Bette Midler accepted the award for best performance by an actress in a leading role in a musical for “Hello, Dolly!” today.

NEW YORK >> Five memorable moments from the 2017 Tony Awards:

DON’T MESS WITH BETTE: It takes real bravado to even attempt to shoo off Bette Midler when she’s winning her first competitive Tony. Producers tried on Sunday — and failed miserably. The Divine Miss M, who won best actress for “Hello, Dolly!” was not going to be denied and signaled she was in a feisty mood early: “I’d like to thank all the Tony voters — many of whom I’ve actually dated,” she joked. When the orchestra tried to goose her along with swelling instruments, Midler was not having it. “Shut that crap off!” she said. The orchestra went wisely silent.

TWO PRESIDENTS: Host Kevin Spacey managed to portray two U.S. leaders in one telecast — former president Bill Clinton and Frank Underwood, the fictional president he plays on Netflix’s political thriller “House of Cards.” His Clinton joked about food and his wife’s email problems, while his fictional one — accompanied by fictional wife Claire Underwood (Robin Wright) — admitted he wanted to leave before Midler started to thank anyone else.

NO TECHNICAL SNAFUS: There were none of the technical or human accidents during the telecast — at least any non-Midler-related — that have marred previous awards shows, including the wrong winner announced at this year’s Oscars and sound issues at the Grammys. Spacey talked about the show’s accountants and said: “You guys do not have to worry about them tonight, at all.”

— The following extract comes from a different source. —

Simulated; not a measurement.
{"material": "amorphous SiO₂/largely crystalline HfO₂ with an oxide layer of 50% Sn and 50% Te", "family": "dipole layers between amorphous silica and largely crystalline hafnia", "design": {"dopant": "Sn", "codopant": "Te", "share": 50}, "added_cations_1e14_per_cm2": {"Sn": 3.63, "Te": 3.63}, "method": "Learned potentials made this structure. NEP89 quenched the two films, and PET-MAD relaxed them, and then, with every mass set to 25 u, melted the middle of the stack at 5000 K, held it at 3200 K for 4.5 ps, cooled it to 1400 K in 9 ps and then to 100 K, and relaxed it. r²SCAN at 500 eV (PAW, Γ point, dipole correction) then relaxed it for up to 12 steps, towards 0.12 eV/Å. Atoms tagged 0 stayed where the potentials put them, and those tagged 2 moved as one body. The undoped stacks' and crystalline oxides' values were calculated beforehand in the DFT code, with the same PAW files. A threshold shift is the vacuum step of a blank, which is the same stack with a layer of HfO₂, less this stack's.", "check_against_measurements": "This method missed its check: for six elements, differences between mean shifts were 0.32 V off, where 0.25 was allowed and predicting no change gives 0.44. That supports a large change's direction, and not its size. The other quantities are unchecked. No measured shift was compared for Sn. No measured shift was compared for Te.", "limits": "There is no silicon channel, gate metal or fixed charge, and the layer was put at the interface by hand. The potentials have no explicit long-range electrostatics. PET-MAD's energies favour large dipoles more than r²SCAN's do, so it probably exaggerates differences between layers. The slab's free faces can set its gap. The melt's height is fixed by an assumed volume for each oxide, which the added thickness mostly repeats.", "note": "This is one small glass. Its step scatters from glass to glass by 0.6 to 1.2 V, depending on the layer, so only the mean of many is a prediction. A state's shares are as the DFT code divides it among the atoms, and another division would give other shares.", "zero_of_the_shifts": "The blank only adds HfO₂ to HfO₂, which should shift nothing, yet its vacuum step lies 0.26 ± 0.05 V from that of the stack with no layer, for an unknown cause. So the zero of these shifts is unsure by about that much, and those from the blank were mostly more negative than the measured ones.", "threshold_shift_of_all_cells_V": {"mean": -0.39, "standard_error": 0.078, "cells": 126, "mean_from_the_stack_with_no_layer": -0.134}, "r2SCAN": {"vacuum_step_hafnia_less_silica_eV": 0.394, "slab_gap_eV": 1.524, "highest_filled_state_shares": {"O": 0.71, "Si": 0.01, "Hf": 0.02, "Te": 0.24, "Sn": 0.01}, "lowest_empty_state_shares": {"O": 0.42, "Si": 0.04, "Hf": 0.0, "Te": 0.54, "Sn": 0.0}, "threshold_shift_V": -1.168, "largest_force_left_eV_per_angstrom": 0.11, "dopants": {"Sn": {"effective_coordination_number": 5.23, "oxygen_bond_angstrom": 2.035, "share_of_its_oxygens_on_Si": 0.11, "share_of_its_oxygens_on_Hf": 0.63}, "Te": {"effective_coordination_number": 3.19, "oxygen_bond_angstrom": 1.898, "share_of_its_oxygens_on_Si": 0.31, "share_of_its_oxygens_on_Hf": 0.38}}, "Si_O_Si_bridges": 45, "oxygens_on_one_Si": 6, "O_O_bonds": 0}, "structure_from_the_learned_potentials": {"cell_angstrom": [10.5, 10.5, 30.0], "elements": "O O O O O O Si O O O O Si O Si O O O O O O Si Si O O O Si O O Si Si O O Si O O O Si Si O O O Si O Si O Si O O O O O Si Si Si O O Si Si O Si O Si O Si O O O Si O O O Si O O O Hf O O O Hf Hf Hf O O O Hf Hf O O O O O O O O O O O Hf O O Hf O Hf O Hf O O Hf Hf O O Hf O O Hf Hf Hf O O O O O Hf Hf Hf O O O O O O Hf O O O Hf Hf O O Hf Hf O O O O O O Te O Sn O O O Sn Te O Te Te O Sn O O O O O O Sn", "tags": "100011010110110101000100011010111101001101001011100110001101101100100010121122221211212212122221111112212112212121122112222121111212211211122212111111111111111111111111", "positions_angstrom": [[0.132, 5.665, 12.724], [0.661, 9.747, 8.303], [6.392, 0.08, 6.038], [7.056, 6.276, 7.928], [9.411, 1.346, 11.988], [6.59, 4.358, 9.755], [3.548, 4.322, 8.55], [1.314, 0.432, 12.697], [1.014, 5.761, 5.68], [1.854, 9.254, 10.738], [7.398, 7.378, 15.203], [2.032, 4.522, 5.979], [4.644, 6.656, 11.564], [6.599, 9.395, 10.069], [0.21, 8.219, 6.185], [8.647, 2.11, 9.587], [8.786, 9.761, 7.028], [3.554, 5.377, 9.734], [6.623, 9.384, 8.453], [3.448, 2.837, 9.198], [7.683, 5.137, 8.859], [6.208, 6.999, 11.797], [4.848, 4.446, 7.581], [6.923, 8.059, 6.103], [3.56, 4.6, 5.328], [10.281, 6.171, 9.678], [4.884, 4.024, 11.676], [0.083, 6.417, 8.092], [1.554, 10.302, 9.546], [8.781, 2.547, 8.053], [7.508, 0.082, 10.736], [2.555, 5.068, 12.165], [1.919, 9.45, 12.344], [6.015, 8.083, 13.037], [0.452, 0.403, 5.925], [0.878, 3.054, 12.117], [10.4, 6.648, 6.482], [6.131, 1.59, 6.606], [0.7, 4.943, 10.253], [9.077, 7.785, 13.174], [1.228, 3.154, 5.53], [1.027, 4.642, 11.823], [7.602, 1.926, 7.165], [0.953, 1.858, 6.491], [10.407, 7.388, 10.77], [5.069, 4.354, 5.974], [8.736, 5.764, 9.886], [6.911, 7.879, 10.61], [7.183, 2.698, 11.698], [2.431, 1.623, 7.101], [10.278, 2.245, 7.546], [0.504, 1.512, 11.772], [8.157, 1.558, 11.007], [3.51, 1.493, 8.293], [5.62, 2.829, 5.654], [5.017, 1.381, 7.759], [8.51, 8.39, 14.641], [6.466, 4.122, 11.354], [8.871, 6.285, 5.995], [3.886, 5.255, 11.303], [0.853, 1.112, 10.225], [7.275, 6.494, 6.337], [6.944, 5.559, 12.06], [10.396, 7.269, 12.416], [2.263, 4.556, 7.591], [8.531, 4.134, 7.921], [5.163, 9.733, 10.877], [10.399, 9.663, 6.858], [6.222, 5.468, 5.582], [3.064, 0.186, 9.102], [1.13, 8.196, 12.957], [7.186, 9.444, 6.918], [3.86, 5.848, 17.191], [4.062, 10.284, 24.66], [3.723, 9.315, 20.456], [9.268, 8.21, 20.544], [9.298, 2.638, 22.659], [7.558, 7.844, 24.615], [7.564, 10.287, 24.663], [5.809, 3.885, 24.243], [5.818, 2.88, 20.496], [7.561, 1.227, 23.138], [7.583, 1.504, 20.818], [7.416, 9.184, 20.679], [4.06, 2.591, 24.61], [0.511, 0.266, 19.46], [4.064, 6.472, 23.137], [9.311, 0.108, 22.849], [2.303, 6.791, 19.122], [4.059, 5.035, 24.668], [0.578, 9.31, 20.924], [2.304, 2.631, 22.658], [0.564, 5.031, 24.672], [9.306, 7.885, 22.657], [5.813, 0.108, 22.846], [7.504, 4.02, 20.651], [2.28, 4.271, 19.032], [7.568, 10.04, 17.277], [2.33, 2.91, 20.563], [7.764, 2.375, 17.314], [0.572, 4.016, 20.849], [5.814, 9.137, 24.235], [5.807, 2.635, 22.655], [4.0, 5.543, 19.247], [7.559, 5.036, 24.672], [9.324, 2.962, 20.522], [9.375, 4.439, 18.986], [0.554, 2.589, 24.613], [9.308, 3.886, 24.247], [5.621, 8.2, 20.504], [5.813, 5.356, 22.853], [4.18, 1.496, 20.982], [7.561, 6.475, 23.143], [3.997, 6.786, 21.023], [5.882, 1.505, 15.496], [2.315, 9.134, 24.235], [0.565, 6.469, 23.14], [7.397, 0.122, 19.126], [3.864, 3.067, 16.765], [2.32, 7.88, 22.651], [7.554, 2.593, 24.615], [4.068, 7.842, 24.608], [9.313, 5.359, 22.86], [2.165, 8.088, 20.591], [4.061, 1.222, 23.135], [0.624, 5.471, 19.356], [0.497, 6.708, 21.035], [7.824, 6.678, 20.836], [0.506, 1.528, 21.089], [0.57, 7.84, 24.607], [2.296, 1.352, 19.247], [2.313, 5.353, 22.85], [9.312, 9.138, 24.24], [1.378, 9.282, 18.352], [6.264, 4.369, 15.557], [0.562, 10.28, 24.666], [7.482, 5.482, 19.154], [9.782, 2.679, 16.908], [4.132, 4.039, 20.699], [2.309, 0.105, 22.846], [0.56, 1.221, 23.14], [2.31, 3.885, 24.243], [9.852, 7.209, 18.798], [5.814, 7.884, 22.651], [9.492, 1.311, 15.558], [1.304, 2.244, 16.758], [0.822, 5.827, 17.173], [5.633, 9.612, 19.026], [2.921, 1.598, 16.044], [9.488, 4.243, 15.804], [4.058, 0.368, 19.152], [2.023, 7.693, 15.906], [9.266, 9.8, 19.225], [9.761, 8.518, 15.676], [5.881, 2.97, 16.97], [2.404, 5.85, 16.05], [3.449, 9.405, 12.967], [5.296, 9.809, 12.817], [7.884, 5.374, 15.397], [7.763, 9.804, 14.248], [0.405, 7.981, 17.198], [5.761, 6.732, 19.18], [7.818, 5.796, 17.239], [5.803, 4.226, 18.695], [3.594, 0.245, 17.153], [9.816, 1.84, 18.864], [5.659, 1.666, 18.79], [7.652, 0.673, 15.735]]}, "structure_after_r2SCAN": {"cell_angstrom": [10.5, 10.5, 30.0], "elements": "O O O O O O Si O O O O Si O Si O O O O O O Si Si O O O Si O O Si Si O O Si O O O Si Si O O O Si O Si O Si O O O O O Si Si Si O O Si Si O Si O Si O Si O O O Si O O O Si O O O Hf O O O Hf Hf Hf O O O Hf Hf O O O O O O O O O O O Hf O O Hf O Hf O Hf O O Hf Hf O O Hf O O Hf Hf Hf O O O O O Hf Hf Hf O O O O O O Hf O O O Hf Hf O O Hf Hf O O O O O O Te O Sn O O O Sn Te O Te Te O Sn O O O O O O Sn", "tags": "100011010110110101000100011010111101001101001011100110001101101100100010121122221211212212122221111112212112212121122112222121111212211211122212111111111111111111111111", "positions_angstrom": [[0.126, 5.608, 12.67], [0.661, 9.747, 8.303], [6.392, 0.08, 6.038], [7.056, 6.276, 7.928], [9.403, 1.326, 11.982], [6.588, 4.35, 9.738], [3.548, 4.322, 8.55], [1.297, 0.356, 12.699], [1.014, 5.761, 5.68], [1.891, 9.224, 10.731], [7.462, 7.259, 15.018], [2.032, 4.522, 5.979], [4.623, 6.621, 11.556], [6.597, 9.392, 10.08], [0.21, 8.219, 6.185], [8.661, 2.116, 9.582], [8.786, 9.761, 7.028], [3.545, 5.384, 9.718], [6.623, 9.384, 8.453], [3.448, 2.837, 9.198], [7.683, 5.137, 8.859], [6.179, 6.987, 11.805], [4.848, 4.446, 7.581], [6.923, 8.059, 6.103], [3.56, 4.6, 5.328], [10.3, 6.107, 9.663], [4.872, 3.982, 11.633], [0.083, 6.417, 8.092], [1.563, 10.277, 9.559], [8.781, 2.547, 8.053], [7.561, 0.061, 10.681], [2.542, 5.008, 12.123], [1.946, 9.392, 12.346], [5.943, 8.055, 13.03], [0.452, 0.403, 5.925], [0.894, 2.99, 12.123], [10.4, 6.648, 6.482], [6.131, 1.59, 6.606], [0.672, 4.836, 10.214], [9.068, 7.745, 12.976], [1.228, 3.154, 5.53], [1.018, 4.567, 11.794], [7.602, 1.926, 7.165], [0.953, 1.858, 6.491], [10.508, 7.33, 10.705], [5.069, 4.354, 5.974], [8.74, 5.761, 9.88], [6.876, 7.865, 10.606], [7.18, 2.677, 11.667], [2.431, 1.623, 7.101], [10.278, 2.245, 7.546], [0.499, 1.452, 11.794], [8.164, 1.54, 10.993], [3.51, 1.493, 8.293], [5.62, 2.829, 5.654], [5.017, 1.381, 7.759], [8.52, 8.314, 14.468], [6.458, 4.102, 11.343], [8.871, 6.285, 5.995], [3.88, 5.226, 11.288], [0.848, 1.073, 10.238], [7.275, 6.494, 6.337], [6.922, 5.541, 12.032], [10.433, 7.214, 12.348], [2.263, 4.556, 7.591], [8.531, 4.134, 7.921], [5.206, 9.778, 10.91], [10.399, 9.663, 6.858], [6.222, 5.468, 5.582], [3.064, 0.186, 9.102], [1.169, 8.111, 12.914], [7.186, 9.444, 6.918], [3.919, 5.689, 16.906], [4.105, 10.128, 24.368], [3.762, 9.154, 20.148], [9.323, 8.047, 20.26], [9.341, 2.481, 22.366], [7.601, 7.688, 24.322], [7.607, 10.131, 24.371], [5.852, 3.729, 23.95], [5.844, 2.724, 20.211], [7.604, 1.07, 22.846], [7.609, 1.346, 20.526], [7.462, 9.015, 20.408], [4.102, 2.435, 24.318], [0.532, 0.118, 19.127], [4.107, 6.315, 22.845], [9.354, -0.049, 22.557], [2.334, 6.654, 18.815], [4.101, 4.878, 24.376], [0.651, 9.159, 20.578], [2.347, 2.475, 22.365], [0.607, 4.875, 24.38], [9.349, 7.729, 22.365], [5.856, -0.048, 22.553], [7.533, 3.859, 20.346], [2.321, 4.119, 18.75], [7.627, 9.95, 16.994], [2.358, 2.751, 20.277], [7.752, 2.301, 16.968], [0.599, 3.865, 20.551], [5.856, 8.98, 23.943], [5.85, 2.478, 22.362], [4.035, 5.39, 18.973], [7.602, 4.88, 24.38], [9.358, 2.799, 20.23], [9.413, 4.268, 18.674], [0.597, 2.433, 24.321], [9.351, 3.73, 23.955], [5.672, 8.041, 20.217], [5.856, 5.199, 22.561], [4.225, 1.332, 20.684], [7.604, 6.318, 22.85], [4.032, 6.631, 20.728], [5.85, 1.366, 15.198], [2.358, 8.977, 23.943], [0.608, 6.312, 22.848], [7.452, -0.037, 18.87], [3.819, 2.903, 16.461], [2.363, 7.724, 22.358], [7.596, 2.437, 24.323], [4.111, 7.686, 24.316], [9.355, 5.203, 22.568], [2.221, 7.919, 20.326], [4.104, 1.066, 22.843], [0.659, 5.311, 19.07], [0.542, 6.555, 20.74], [7.884, 6.512, 20.531], [0.537, 1.376, 20.774], [0.612, 7.683, 24.315], [2.345, 1.199, 18.953], [2.356, 5.197, 22.558], [9.355, 8.982, 23.948], [1.382, 9.208, 17.942], [6.248, 4.235, 15.262], [0.605, 10.124, 24.374], [7.509, 5.319, 18.869], [9.784, 2.604, 16.627], [4.164, 3.885, 20.422], [2.352, -0.051, 22.554], [0.603, 1.065, 22.848], [2.353, 3.729, 23.951], [9.902, 7.048, 18.494], [5.857, 7.728, 22.358], [9.469, 1.312, 15.192], [1.283, 2.02, 16.508], [0.886, 5.657, 16.876], [5.685, 9.463, 18.756], [2.898, 1.411, 15.795], [9.528, 4.196, 15.55], [4.106, 0.21, 18.868], [2.102, 7.523, 15.652], [9.301, 9.623, 18.951], [9.825, 8.453, 15.428], [5.841, 2.862, 16.671], [2.466, 5.688, 15.781], [3.465, 9.383, 12.968], [5.305, 9.807, 12.86], [7.888, 5.236, 15.118], [7.751, 9.714, 14.045], [0.466, 7.809, 16.912], [5.801, 6.575, 18.902], [7.792, 5.617, 16.947], [5.803, 4.073, 18.41], [3.638, 0.086, 16.879], [9.78, 1.669, 18.556], [5.68, 1.527, 18.481], [7.663, 0.634, 15.493]]}, "run_times": ["melt and quench of 2 cells with the learned potential PET-MAD, 64 runs (168 atoms): 2,907 to 5,144 s each on 4 vCPUs (AMD EPYC).", "r²SCAN relaxation, 128 runs (168 atoms): 144 to 926 s each on 16 vCPUs (AMD EPYC, Intel Xeon).", "HSE06 single point, 4 runs (168 atoms): 432 to 620 s each on 16 vCPUs (AMD EPYC)."]}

THE PERIL OF LEADING: After the Tony nominations in May, the smart money must have been on “Natasha, Pierre & the Great Comet of 1812,” which had snapped up a leading 12 nods and looked strong in every category. But a month later, that show was singing the blues. The musical, lifted from Leo Tolstoy’s “War and Peace,” won just two technical awards on Sunday.

WHERE’S THE DIVERSITY?: A year after everyone on Broadway was proud to point to the diversity of the winners, a long list of white men and women walked up to collect their trophies. No person of color won an acting award, though some of the acting categories featured a diverse list of nominees. Some non-white nominees, like set designer Mimi Lien and orchestrator Alex Lacamoire, won trophies, and the cast of “Jitney” — mostly African-American — helped it win the revival Tony. But might we start seeing #TonysSoWhite?